His 48, 44 and 9-yard TD runs all came in the game’s first eight minutes as the Chiefs established an insurmountable 21-0 lead.
Schmeltzer also rushed for a career-high 275 yards on 23 carries to become the 28th Chieftain all-time to eclipse 1,000 yards rushing (1,040) in a single season. He also finished the year with 20 touchdowns.
However, he refused to take full credit for his accomplishments — both Friday night and the entire season.
“I couldn’t do it without my teammates, my linemen, my receivers,” Schmeltzer said. “Every touchdown (Friday night) I had a hole the size of a semi-truck. If it wasn’t for the rest of my team I couldn’t have done it.”
And that was the mentality of this team.
When asked how he felt personally about winning a championship in his first year at the helm of the Chieftains, Burke deflected the question back at the purple-clad players still celebrating on the field.
“I have a hard time looking past the kids,” Burke said. “Really, I’m just a guy who has to make decisions sometimes. It’s them who are forced to do all the execution and actually put in all the painful stuff. Yes, I’m happy and I’m excited, but most of all I’m proud of what these guys accomplished.”
All of Chieftain Nation needs to be proud of this team, which brought home the school’s 26th all-time SEOAL championship.
They did it Friday night with an offense that generated 515 yards of total offense — 478 of them on the ground — and a defense that held the Warriors (3-7, 1-3) off the board until the Purple & White had established a 28-0 lead just 14 seconds into the second period.
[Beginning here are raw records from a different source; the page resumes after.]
First-principles data

* NbTa$_2$N$_3$ [No. 187]: PET-OMat-S (machine-learned potential) (remark: without LO-TO splitting) highest zone-center phonon 552 cm-1
* ScSbSe$_2$Te [No. 10]: PET-MAD-S 1.6+D3(BJ) (machine-learned potential) formation energy -0.9 eV/atom
* InS [P63/mmc]: HSE06 hybrid DFT theoretical smallest direct gap 1.667 eV [measured: InS (β, orthorhombic): smallest direct gap 2.58 eV]
* TiSi [No. 65], initial space group Cmmm: DFT (PBEsol) (remark: doubtful: it includes the strain energy of another functional's geometry) energy relative to the Pnma structure 233.4 meV/atom
* CsTlOs4O12 [I-4m2]: SevenNet-0 (machine-learned potential) (remark: doubtful) lowest optical phonon at the zone centre (negative if imaginary) -37.09 cm⁻¹
* Sn$_3$ZrS$_8$, free-standing 2D crystal, isotropic in-plane strain of +2.4%: r2SCAN meta-GGA mean distance to the nearest neighbour 2.589 Å, height between the outermost atoms 2.893 Å, shortest distance from Zr to its first shell of neighbours 2.585 Å, longest distance from Zr to its first shell of neighbours 2.643 Å
* Sn$_5$Ge$_7$ [No. 5], (010) biaxial strain, ε = +1.5%: r2SCAN meta-GGA lattice constant a 9.030 Å, lattice constant b 8.880 Å, lattice constant c 7.655 Å, density 5.962 g/cm³, mean distance to the nearest neighbour 2.598 Å, shortest distance from Sn to its first shell of neighbours 2.679 Å
* SnTiCa$_2$O$_6$ [No. 87]: DFT (PBE) volume 12 Å³/atom
* Cs$_4$Ge$_3$S$_3$ [No. 42], under 0.5 GPa pressure: DFT (PBEsol) density of states within about 0.2 eV of the Fermi level 0.269 states/eV per atom
* TaInC$_2$ [No. 186], in the unit cell of InVC$_2$: PET-OMat-S+D3(BJ) (machine-learned potential) (remark: without LO-TO splitting) highest zone-center phonon 891 cm-1
* ordered Si$_{1.5}$Ge$_{0.5}$C [No. 36]: GFN1-xTB (tight binding) (remark: doubtful: it relaxed to a cell whose proportions differ from the given one's by over 8%) density of states within about 0.4 eV of the Fermi level 0.311 states/eV per atom
* CrAgS$_2$ [No. 160]: r2SCAN meta-GGA lattice constant a 3.528 Å, lattice constant c 20.36 Å, density 5.085 g/cm³, mean distance to the nearest neighbour 2.408 Å, shortest distance from Cr to its first shell of neighbours 2.389 Å, longest distance from Cr to its first shell of neighbours 2.445 Å [measured: a = 3.499, c = 20.549 Å (trigonal layered R3m, ceramic, 300 K, powder XRD)]
* NbSc$_2$PbO$_6$ [No. 155]: DFT (PBEsol) density of states within about 0.2 eV of the Fermi level 0.529 states/eV per atom
* 6H-SiC: r2SCAN+D3(BJ) (remark: doubtful: it includes the strain energy of another functional's geometry) energy relative to the P3m1 structure -0.06 meV/atom
* FeB4 [Pnnm], at 7.5 GPa: r2SCAN meta-GGA density of states within about 0.2 eV of the Fermi level 0.299 states/eV per atom
* ordered SnTe$_{0.5}$S$_{0.5}$Se, free-standing 2D crystal, isotropic in-plane strain of +0.75%: PW91 (remark: doubtful) work function 5.2 eV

First-principles data

[DFT (r2SCAN)] CsCl-type IrAl(110) / 4 atomic planes of hcp Ru(0001) / CsCl-type IrAl(110) junction, ordered bottom → top, 5:10:5 lateral supercell, strained ≤3.2%, close-packed directions in parallel (remark: an idealized interface): net Bader charge per area of the lower IrAl = 2.6 e/nm², net Bader charge per area of the Ru = -5.2 e/nm², net Bader charge per area of the upper IrAl = 2.6 e/nm²
[DFT (r2SCAN)] CsCl-type IrAl(110) / C11b WSi2(110) junction, bottom-up sequence, lattice matching 11:8 (surface cells), largest strain 1.9%, in-plane rotation of close-packed rows 13° per successive crystal (remark: an idealized interface): net Bader charge per area of the lower IrAl = -0.2 e/nm², net Bader charge per area of the upper WSi2 = 0.2 e/nm²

Calculated properties

rev-vdW-DF2 gives a vacancy of Se beside a vacancy of Se across the layer in free-standing monolayer 1T-PtSe2 (remark: depends on the cell's size; not checked against measurements) a binding energy of the complex for neutral pair from neutral constituents (positive if bound) of -0.41 eV.

r2SCAN+rVV10 gives the band of the C-C stretch of CH3 bonded to C (one mode per cell) at the reacting site after the step Hf(NEtMe)4 → Hf(NEtMe)3* + NEtMe* on clean (100) face of silicon with p(2×2)-ordered buckled dimers (1.2 nm² per periodic cell) (remark: the product may have lower forms) a harmonic wavenumber of 1048 cm-1.

HSE06-D3(BJ)//r2SCAN+rVV10 gives the reaction Al* + 3 F* + 3 SiI4(g) → Al vacancy + AlI3(g) + 3 SiFI3(g) at a top Al atom (originally bonded to 4 F and 2 O) on amorphous-phase AlOF (reconstructed surface, 1.39 nm² cell) (remark: r2SCAN+rVV10 missed its lab check on which materials etch; one site of one small amorphous model) a total reaction energy per atom removed of 4.71 eV.

RPBE ΔSCF on r2SCAN+rVV10 geometries predicts that a Mo atom (bonded to 6 F, and to O of the surface) of intact adsorbed MoF6 on Ru(0001)-(2×2) with 0.25 ML of O in hcp sites (surface coverage 0.99 nm⁻²) (remark: not checked against measurements; partly dissociated, with a bond stretched by over 18%; less sure for a transition metal in a compound) has a Mo 3d5/2 binding energy shift relative to Mo bonded to 6 F in gas-phase MoF<sub>6</sub>, with the work function of the adsorbate-free surface added of -7.28 eV.

r2SCAN+rVV10 gives the reaction Si-N + H2O → Si-OH + H-N of one molecule with one Si-N bond in amorphous phase of Hf<sub>2</sub>Si<sub>2</sub>O<sub>5</sub>N<sub>2</sub> (attack at Si bearing 2 O and 2 N, one 1.7 Å bond chosen as representative, leaving N attached to 3 Si with its other bonds 122° and 123° from it) (remark: this method missed its lab check on reaction energies; a learned potential made the glass; other bonds change too; the search is unsure in glasses with a metal; the attacked bond doesn't fully break) a Gibbs energy of reaction Δ<sub>r</sub>G (25 °C, all partial pressures 1 bar) of 0.85 eV, a Gibbs energy of reaction Δ<sub>r</sub>G (400 °C, all partial pressures 1 bar) of 1.48 eV and a Gibbs energy of reaction Δ<sub>r</sub>G (900 °C, all partial pressures 1 bar) of 2.28 eV.

HSE06 gives cadmium on the aluminum site (Cd<sub>Al</sub>) in wurtzite aluminum nitride (most stable geometry for each charge state) (remark: not checked against measurements) a charge-state transition level (0/−) referenced to the VBM of 1.00 eV, a linear pressure coefficient of ε(0/-1) − E<sub>VBM</sub> of 3 meV/GPa and a pressure coefficient of E<sub>C</sub> − ε(0/-1) of 41 meV/GPa.

r2SCAN+rVV10 predicts that a free-standing brookite TiO<sub>2</sub> nanosheet with (100) faces and 6 cation layers (ε<sub>∥</sub> = -2% (biaxial), both faces clean, (hkl) in the 9.2 × 5.4 × 5.1 Å setting) (remark: not checked against measurements) has an interlayer spacing between cation layers 1 and 2 (numbered from the surface, averaged over both faces) of 2.344 Å, an interlayer spacing between cation layers 2 and 3 (numbered from the surface, averaged over both faces) of 2.269 Å and an interlayer spacing between cation layers 3 and 4 (numbered from the surface, averaged over both faces) of 2.400 Å.

HSE06-D3//r2SCAN+rVV10 predicts that MeSO3H adsorbed on amorphous SiO2 with 4.1 Si-CH3 per nm² (not dissociated, surface concentration 0.69E14 cm-2) (remark: not checked against measurements; one small patch, and a learned potential made the glass) has an E<sub>ads</sub> (negative for stable adsorption) of -0.88 eV.

r2SCAN+rVV10 gives a free-standing (-111) film of 5 cation layers cut from monoclinic (P21/c) HfO2 (with 1 × (O added as a peroxide) on each face per 44 Å² cell) (remark: not checked against measurements; rough) a ΔE(S→T) of 3.7 eV.

scalar-relativistic MP2 predicts that an isolated pair of neutral H and Ti atoms (lowest electronic state found, relative to the separate atoms) (remark: not checked against measurements) has an interaction energy at a separation of 1.2 Å of 0.907 eV and an interaction energy at a separation of 1.4 Å of -1.003 eV.

r2SCAN+rVV10//rev-vdW-DF2 gives *CH<sub>3</sub> + *O → *CH<sub>2</sub> + *OH on Rh(211) (remark: the same calculation in rev-vdW-DF2 missed its lab check; the slab's lower magnetic state isn't used) a barrier height from the separately adsorbed reactants of 1.12 eV.

r2SCAN+rVV10 predicts that a surface Al atom (bonded to 6 Ru and 4 Al, and to Ga of the adsorbate; 0.1 Å below the adsorbate-free surface's top heavy atom; one of 2 alike) beside reacted GaEt3 (split into C2H5Ga (on Al and Ru) and 2 × C2H5 (on Ru)) on bare RuAl(110) (coverage 1.00 per nm²) (remark: other products may be lower) has a d<sub>min</sub>(Al–Ru) of 2.51 Å, a distance from Al to its farthest bonded Ru neighbor of 2.64 Å, a smallest bonded Al–Al distance of 2.86 Å, an upper end of the Al–Al bond-length range of 3.00 Å and an Al–Ga(ads) bond length of 2.81 Å.

rev-vdW-DF2 predicts that Ni in place of one Nb atom 3.3 Å below the Si-terminated NbSi2(10-12) surface (remark: this method missed its lab check on pure metals) has an E<sub>f</sub>(Ni_Nb) referenced to solid Nb and FM bulk Ni of 1.77 eV and an E<sub>segr</sub> from a like site at 4.1 Å depth to this site (negative if exothermic) of -0.59 eV.

transition-state theory on HSE06//r2SCAN+rVV10 predicts that a single Au adatom on monolayer WSe2 (remark: the same calculation in r2SCAN+rVV10 missed its lab check on barriers; the prefactor is assumed, and may be tenfold off; only a scale, as the barrier is under 3 kT) has a k<sub>hop</sub> per path along the easiest direction (T = 25 °C) of 4.7e+12 s⁻¹, a k<sub>hop</sub> per path along the easiest direction (T = 100 °C) of 6.3e+12 s⁻¹, a k<sub>hop</sub> per path along the easiest direction (T = 250 °C) of 9.3e+12 s⁻¹ and a k<sub>hop</sub> per path along the easiest direction (T = 400 °C) of 1.2e+13 s⁻¹.

HSE06 on r2SCAN geometries predicts that a Zn atom (bonded to 4 O at 1.90 to 2.17 Å) in low-density a-InGaZnO<sub>4</sub> (ρ = 4.75 g/cm³) (pristine structure from quench run 8) (remark: such values missed their lab check; a learned potential made the glass) has a nuclear quadrupole coupling constant C_Q of ⁶⁷Zn of 34.8 MHz.

RPBE ΔSCF on r2SCAN+rVV10 geometries gives a C atom (in C8H10O2Ru; bonded to 3 C and Ru; one of 2 alike) of reacted tricarbonyl(2,3-dimethylbutadiene)ruthenium (split into C8H10O2Ru (on W) and CO (on W)) on bare (110)-oriented tungsten surface (surface coverage 0.88 nm⁻²) (remark: not checked against measurements; other products may be lower; a charge-transfer final state, so the main line may lie higher) a core-level C 1s binding-energy shift (relative to C bonded to 3 C and Ru in gaseous Ru(dmbd)(CO)3, after adding the adsorbate-free surface's work function) of -1.44 eV.

RPBE on r2SCAN geometries gives Pt migration by the vacancy mechanism in MoSi2 (space group I4/mmm) (on Si's site, paired with a vacancy of Si) (remark: the same calculation in r2SCAN missed its lab check; may not be converged with the cell's size; an upper bound) a diffusion activation energy at constant vacancy concentration of 0.57 eV.

PBE0-D3(BJ) gives the gas-phase reaction Y(EtCp)3 + HF → Y(EtCp)2F + EtCpH (remark: not checked against measurements) a reaction enthalpy change, ΔH<sub>rxn</sub> (298 K) of -47.5 kJ/mol and an entropy of reaction at 298 K and 1 bar of 55 J/(mol K).

HSE06 predicts that Br<sub>i</sub> diffusion in β-silicon nitride (space group P6<sub>3</sub>/m, hexagonal) (path: the lowest for long-range travel along one line, charge +1) (remark: not checked against measurements) has a lowest principal value of the elastic dipole difference, saddle point minus orientation-averaged ground state (positive = expansive) of -14.0 eV, a second-largest eigenvalue of the migration dipole tensor P<sub>sad</sub> − ⟨P<sub>gs</sub>⟩, ground state averaged over its orientations, positive sign for dilation of -0.5 eV and a highest principal value of the activation elastic dipole tensor (saddle point minus orientation-averaged ground state, positive for expansion) of 7.2 eV.

PBEsol gives Mn at the coincidence-site interface formed by Cu(111) and wurtzite-type AlN(0001) with Al termination (solute coverage 1 atom per 0.72 nm², 13:9 coincidence cell, 13.9° rotation, AlN strained -2.2% and -2.2%) (remark: not checked against measurements; an idealized interface, with no sites tried inside the AlN) an impurity segregation energy from substitutional solution in bulk copper, energetically most favourable site (negative if bound) of -0.06 eV.

r2SCAN predicts that an O atom (bonded to 2 Ga and 1 Zn; 3.29 Å from the defect) at interstitial H (charge -1; as a hydroxyl; nearest metals Zn at 2.6 Å, Ga at 2.6 Å, In at 2.8 Å, Ga at 2.9 Å and Zn at 3.3 Å) in amorphous phase of In-Ga-Zn-O with 3:2:1 cation stoichiometry (remark: not checked against measurements; a learned potential made the glass; metals trap two of the electrons, and in HSE06 such forms are almost never as stable as charge +1; includes a lasting rearrangement of the glass; without the cell's charged background, about 0.2 eV higher per unit of positive charge; with the core hole its sign may differ) has an initial-state O 1s core-level binding energy shift relative to the O average in the defect-free film of -0.30 eV and a ΔE<sub>B</sub>(O 1s, initial state) with respect to the same site in the defect-free cell of 0.01 eV.

r2SCAN+rVV10 predicts that a surface O atom (bonded to Al, and to Ta of the adsorbate; 0.4 Å above the adsorbate-free surface's top heavy atom) beside the adsorbed product of the step O-H* + Ta(NMe2)5 → O-Ta(NMe2)4* + HNMe2 on (0001)-oriented α-Al<sub>2</sub>O<sub>3</sub> with its surface hydroxylated to 15.3 bridging OH per nm² (surface coverage 0.73 nm⁻²) (remark: the product may have lower forms) has a d_O-Al of 1.89 Å and an O–Ta(ads) bond length of 1.87 Å.

B3LYP-D4/C-PCM predicts that the second transition state in the aqueous cleavage of the Si-Si bond of Si(SiH3)F2-SiH3 (a cluster model of silicon) by HF (2 further explicit waters, etchant at 1 mol/L, associative path; at this point: Si-Si breaks and H transfer) has a r(Si–Si_leaving) of 3.015 Å and an unsigned wavenumber of the imaginary mode of 113 cm-1.

r2SCAN predicts that an interstitial O<sub>2</sub> in amorphous InGaZnO_x (In:Ga:Zn = 1:3:6) (mean over sites beside voids) (remark: a learned potential made the glass; not checked against measurements, and a related check on crystals missed) has a charge-state transition level (0/2−) under the CBM of 0.50 eV, a charge-state transition level (0/−) under the CBM of 0.50 eV and a charge-state transition level (−/2−) under the CBM of 0.49 eV.

CCSD(T)//PBE0-D3(BJ) gives the gas-phase reaction SeCl(OEt) → SeCl + OEt (remark: not checked against measurements) a bond dissociation enthalpy (BDE) at 298 K of 235.0 kJ/mol.

one-shot HSE06 on r2SCAN+rVV10 orbitals and geometries predicts that a free-standing ZrO<sub>2</sub> slab (parent phase: tetragonal P42/nmc, orientation: (101), cation layers: 4) (hkl relative to a 3.6 Å × 3.6 Å × 5.2 Å cell, unpassivated) (remark: this method missed its lab check; the k-mesh can miss a band edge) has a bulk-referenced ionization potential (average of the two surfaces) of 8.31 eV.

r2SCAN+rVV10 gives a single Sc atom on free-standing graphene with a mono-H-terminated divacancy (4 rim atoms, one H each) (remark: this method missed its lab check) a binding energy at the global-minimum site with respect to the free atom, positive if bound of 2.60 eV, a saddle-point energy for permeation relative to the free atom of -1.67 eV, an E<sub>f</sub> at the lowest-energy site (μ_Sc = bulk Sc) of 1.60 eV, a formation energy of the pass-through transition state, referenced to bulk Sc of 2.53 eV, an energy at the most stable site relative to an adatom on the pristine sheet of -1.04 eV and an energy change from an adatom on the pristine sheet to the transition state for crossing the sheet of -0.11 eV.

LAK ΔSCF on r2SCAN geometries gives a Ga atom (neighbours O at 1.83, 1.84 and 1.85 Å; H at 1.61 Å; nearest metal Ga at 2.91 Å; 1.61 Å from the defect) at an O vacancy holding one H (charge +1; as H on metal; the missing O was bonded to 3 Ga; nearest metals Ga at 1.7 Å, Ga at 1.9 Å, Ga at 2.1 Å, Ga at 3.3 Å and Ga at 3.4 Å) in amorphous Ga2O3 (remark: not checked against measurements; a learned potential made the glass; without the cell's charged background, about 0.2 eV higher per unit of positive charge) a Ga 2p XPS binding energy shift vs. the mean over Ga atoms in the defect-free film of 0.07 eV.

r2SCAN+rVV10 predicts that an O atom (in C10H14CuO4; bonded to C and Cu, and to Mo of the surface) of the adsorbed product of the step Cu(acac)2 → Cu(acac)* + acac* on bare (110)-oriented molybdenum surface (surface coverage 0.89 nm⁻²) (remark: the product may have lower forms) has a d_O-C of 1.36 Å, a d_O-Cu of 2.07 Å, an O–Mo(surf) bond length of 2.08 Å and a height above the topmost non-hydrogen atom of the adsorbate-free surface of 2.1 Å.

LAK on r2SCAN geometries gives an O atom (bonded to 2 In, 1 Ga and 1 Zn; 3.24 Å from the defect) at interstitial H (charge +1; as a hydroxyl; nearest metals Zn at 2.6 Å, In at 2.6 Å, In at 2.6 Å, Zn at 3.0 Å and Ga at 3.0 Å) in amorphous phase of In-Ga-Zn-O with 2:1:1 cation stoichiometry (remark: such values missed their lab check; a learned potential made the glass) an electric quadrupole coupling constant C_Q of the O-17 nucleus of -3.68 MHz.

RPBE on r2SCAN+rVV10 geometries gives a (001)-oriented SrRuO<sub>3</sub>/P4mm-BaTiO<sub>3</sub>/SrRuO<sub>3</sub> heterostructure with SrO-terminated electrodes under short-circuit boundary conditions (ferroelectric thickness 17 cation layers, TiO<sub>2</sub> terminal planes, -2% strain along both in-plane axes, cubic perovskite SrRuO<sub>3</sub> contacts strained to match the film, ideally abrupt interfaces, one domain) (remark: not checked against measurements; sensitive to spin; a band edge is near the Fermi level in r2SCAN+rVV10, so carriers may spill into the film) an electric field across the film thickness (negative when opposing the polarisation) of -3.4 MV/cm.

optB88-vdW//rev-vdW-DF2 gives SiBr<sub>2</sub>Cl(a) → SiBr<sub>2</sub>(a) + Cl(a) on the Si-terminated (112) face of the tetragonal polymorph of WSi<sub>2</sub> (remark: not checked against measurements) a reaction energy with each species adsorbed separately of -0.38 eV.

DFT results

formula & space group & case & method & remark & surface energy [J/m²] & observed \\
\hline
orthorhombic AlGa₂As₃ & Imm2, orthorhombic & (0 1 0) surface, 12.1 Å thick & GGA-PBEsol & - & 0.67 & - \\
YCrO3 & Pnma & (100) surface, 5.5 Å film & GGA-PBEsol & not the ground state & 1.56 & - \\
NbCo3 & P63/mmc & (10-10) surface, 9.0 Å film & DFT-LDA & doubtful: it includes the strain energy of another functional's geometry & 3.25 & - \\
tetragonal CuZrSiAs & P4/nmm, tetragonal & (1 0 0) surface, 5.5 Å thick & r²SCAN & doubtful: it includes the strain energy of another functional's geometry & 1.83 & - \\
AlTaO4 & C2/m & (100) surface, 11.6 Å film & DFT-LDA & doubtful: it includes the strain energy of another functional's geometry & 1.78 & - \\
Pd & Fm-3m & (111) surface, 13.7 Å film & MEAM (force field) & - & 1.43 & Pd (fcc, Fm-3m): mean surface energy = 2.1 J/m² \\
α-titanium & P6₃/mmc, hexagonal & (112̄0) surface, 10.3 Å thick & MEAM (force field) & - & 2.35 & Ti (P63/mmc): mean surface energy = 1.7 J/m² \\
α-quartz germanium(IV) oxide & - & (0001) surface, 9.6 Å thick & optB88-vdW & - & 1.06 & - \\
Ga5P4As & Cm & (010) surface, 7.8 Å film & GGA-PBEsol & - & 0.82 & - \\
orthorhombic NbTiO₄ & Cmmm, orthorhombic & (1 0 0) surface, 6.6 Å thick & DFT-LDA & doubtful: it includes the strain energy of another functional's geometry & 0.95 & - \\
orthorhombic iron monosulfide & Pnma, orthorhombic & (0 0 1) surface, 11.1 Å thick & WC & doubtful & 0.85 & - \\
hexagonal AlCrNbC & P6̄m2, hexagonal & (112̄0) surface, 7.4 Å thick & r²SCAN & doubtful: it includes the strain energy of another functional's geometry & 2.31 & - \\
tetragonal Fe₂CaPAs & I4mm, tetragonal & (1 0 0) surface, 7.7 Å thick & GGA-PBE & doubtful: it includes the strain energy of another functional's geometry & 1.75 & - \\
delafossite PdCoO2 & R-3m & (11-20) surface, 8.4 Å film & PET-MAD-S 1.6 (machine-learned potential) & - & 1.96 & - \\
orthorhombic Al₂CuAg₂ & Immm, orthorhombic & (0 0 1) surface, 13.6 Å thick & revPBE+D3(BJ) & doubtful: it includes the strain energy of another functional's geometry & 2.07 & - \\
η2-AlCu & C2/m & (100) surface, 4.0 Å film & r²SCAN & - & 1.49 & - \\
orthorhombic dicobalt phosphide & Pnma, orthorhombic & (0 0 1) surface, 13.1 Å thick & GGA-PBEsol & - & 2.34 & - \\
rhombohedral ZnCu₃ & R3̄m, rhombohedral & (112̄0) surface, 6.4 Å thick & GGA-PBE & doubtful: it includes the strain energy of another functional's geometry & 1.34 & - \\
trigonal AlGaNP & P3m1, trigonal & (112̄0) surface, 5.3 Å thick & PET-OMat-S (machine-learned potential) & - & 0.63 & - \\
Ni2Cu & P-3m1 & (11-20) surface, 3.8 Å film & DFT-LDA & doubtful: it includes the strain energy of another functional's geometry & 3.09 & - \\
rhombohedral ordered In₀.₄Ga₀.₂Al₀.₄As & R3m, rhombohedral & (112̄0) surface, 6.2 Å thick & PBEsol+D3(BJ) & doubtful: it includes the strain energy of another functional's geometry & 0.96 & - \\
matlockite-type SrFCl & P4/nmm & (100) surface, 4.2 Å film & vdW-DF2 & doubtful: it includes the strain energy of another functional's geometry & 0.45 & - \\
RhAl3 & Pm-3m & (111) surface, 8.9 Å film & MACE-MPA-0 (machine-learned potential) & - & 0.84 & - \\
In2Ga2As3Sb & R3m & (11-20) surface, 8.5 Å film & GGA-PBEsol & - & 0.53 & - \\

Simulation summary

Calculations on SiO₂ (space group P3₁21) (trigonal α-quartz lattice, stretched along [2-1-10], other strains unconstrained) with HSE06 on r2SCAN geometries (remark: past the first instability in r2SCAN; on a coarse k-mesh that may miss the band edges) yield a band gap (at r2SCAN's highest stress) of 3.61 eV. Calculations on Al₂O₃ (space group R-3c) (corundum structure, uniaxial tension along [10-11], all other stress components relaxed) with HSE06 on r2SCAN geometries (remark: on a coarse k-mesh that may miss the band edges) yield a band gap (at r2SCAN's highest stress) of 6.61 eV. With HSE06 on r2SCAN geometries, we obtain for Si (space group Fd-3m) (in tension along [110], other stresses relaxed) (remark: on a coarse k-mesh that may miss the band edges) a band gap (at r2SCAN's highest stress) of 0.00 eV. Calculations on an ordered alloy with Ga on 1 of 8 Al sites in AlN (space group P63mc) (wurtzite structure, neutral Al7GaN8 cell of symmetry P3m1, in tension along [0001], other stresses relaxed) with HSE06 on r2SCAN geometries (remark: on a coarse k-mesh that may miss the band edges) yield a band gap (from the highest filled to the lowest empty level, so zero if the guest adds carriers, at r2SCAN's highest stress) of 3.44 eV. Calculations on C (space group Fd-3m) (in shear on (110) along [1-10], other stresses relaxed) with r2SCAN (remark: on a k-mesh that may miss the band edges) yield a calculated band gap (at 17.5% shear strain) of 0.75 eV, a calculated band gap (at 21% shear strain) of 0.00 eV, a calculated band gap (at 24.5% shear strain) of 0.00 eV, a calculated band gap (at 28% shear strain) of 0.00 eV, a calculated band gap (at 31.5% shear strain) of 0.00 eV and a calculated band gap (at 35% shear strain) of 0.00 eV. Calculations on free-standing monolayer SnSe (puckered) with HSE06 yield a calculated band gap of 1.60 eV. With HSE06 on r2SCAN geometries, we obtain for Ge (space group Fd-3m) (under uniaxial tension along [221], all other stress components relaxed) (remark: on a coarse k-mesh that may miss the band edges) a band gap (at r2SCAN's highest stress) of 0.00 eV. Calculations on ordered In-for-Ga substitution (1 per 2 Ga sites) in GaN (space group P6₃mc) (wurtzite-derived GaInN₂ cell in P3m1, no net charge, (0001) planes fully occupied by indium, shear loading along [-12-10] on (10-10), relaxed so that only the applied shear stress remains) with r2SCAN (remark: on a coarse k-mesh that may miss the band edges) yield a band gap (from the highest filled to the lowest empty level, so zero if the guest adds carriers, at r2SCAN's highest stress) of 0.40 eV. Calculations on ordered Sc-for-Ga substitution (1 per 8 Ga sites) in GaAs (space group F-43m) (F-43m Ga₇ScAs₈ cell, zero net charge, [111] tensile loading, transverse and shear stresses relaxed) with HSE06 on r2SCAN geometries (remark: on a coarse k-mesh that may miss the band edges) yield a band gap (from the highest filled to the lowest empty level, so zero if the guest adds carriers, at r2SCAN's highest stress) of 0.37 eV. Calculations on Si3N4 (space group P63/m) (β-Si3N4-type structure, in tension along [2-1-10], other stresses relaxed) with HSE06 on r2SCAN geometries (remark: on a coarse k-mesh that may miss the band edges) yield a band gap (at r2SCAN's highest stress) of 2.57 eV. Calculations on the asymmetric Σ3 (55-1)/(117) tilt boundary about [1-10] in rock-salt-structured MgO with r2SCAN (remark: from thin grains and few k-points, so it can be tenths of an eV off; the two grains' band edges are offset, which narrows the gap) yield a calculated band gap of 3.44 eV.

The Logan defense forced Warren’s offense into back-to-back-to-back three-and-outs while the offense opened those aforementioned holes for Schmeltzer to run both through and around.
Warren coach Andy Schob knew it was coming, but saw that his Warriors were all but powerless to stop it. Logan punted only once all night.
“We had a good idea what they were going to do,” said Schob, “but they were so good at what they do that we couldn’t physically stop them. I told our kids earlier in the week (the Chiefs) are the best line, and the best team at what they do, that we will see all season.
“The way they move on their feet, the way they drive you, (and) their running backs run hard,” he added. “They have gotten so much better as the season went along. We watched film of them from week four or five, and they’ve come a long way. We’ve played some good running teams… none as good as (the Chiefs) are. This is the best running offensive team that we’ve played all year, and defensively they were physical. It was old-school Logan football right there.”
Special teams set a tone right off the bat. Senior Evan DeLong returned the opening kickoff 33 yards and gave the Chiefs a shorter 60-yard field to work with, and Schmeltzer put the Purple & White ahead to stay on the third play from scrimmage when he went off left tackle through one of those wide-open holes and went 48 yards to paydirt.
Schmeltzer broke a 44-yard sweep for six points around right end on the Chiefs’ second series, then capped off a five-play, 52-yard scoring drive with a 9-yard run with 4:10 still to play in the opening period.
When he added an 11-yard tally 14 seconds into the second quarter, Schob knew the hole would be just too deep for his team to escape.
“Once we get down we have to do some things that we don’t want to do,” Schob said. “They set the tempo with the way they dominated the line of scrimmage early, and it was an uphill battle for us the whole game. They’re too good — they’re not going to stop scoring and they’re going to do what they have to do.
“Congratulations to them,” he added. “They’re really good. I respect the Logan program as much as any in our league and in this area — and not that I wanted them to do that to us, but I’m happy for them to get (the SEOAL title) they wanted to get.”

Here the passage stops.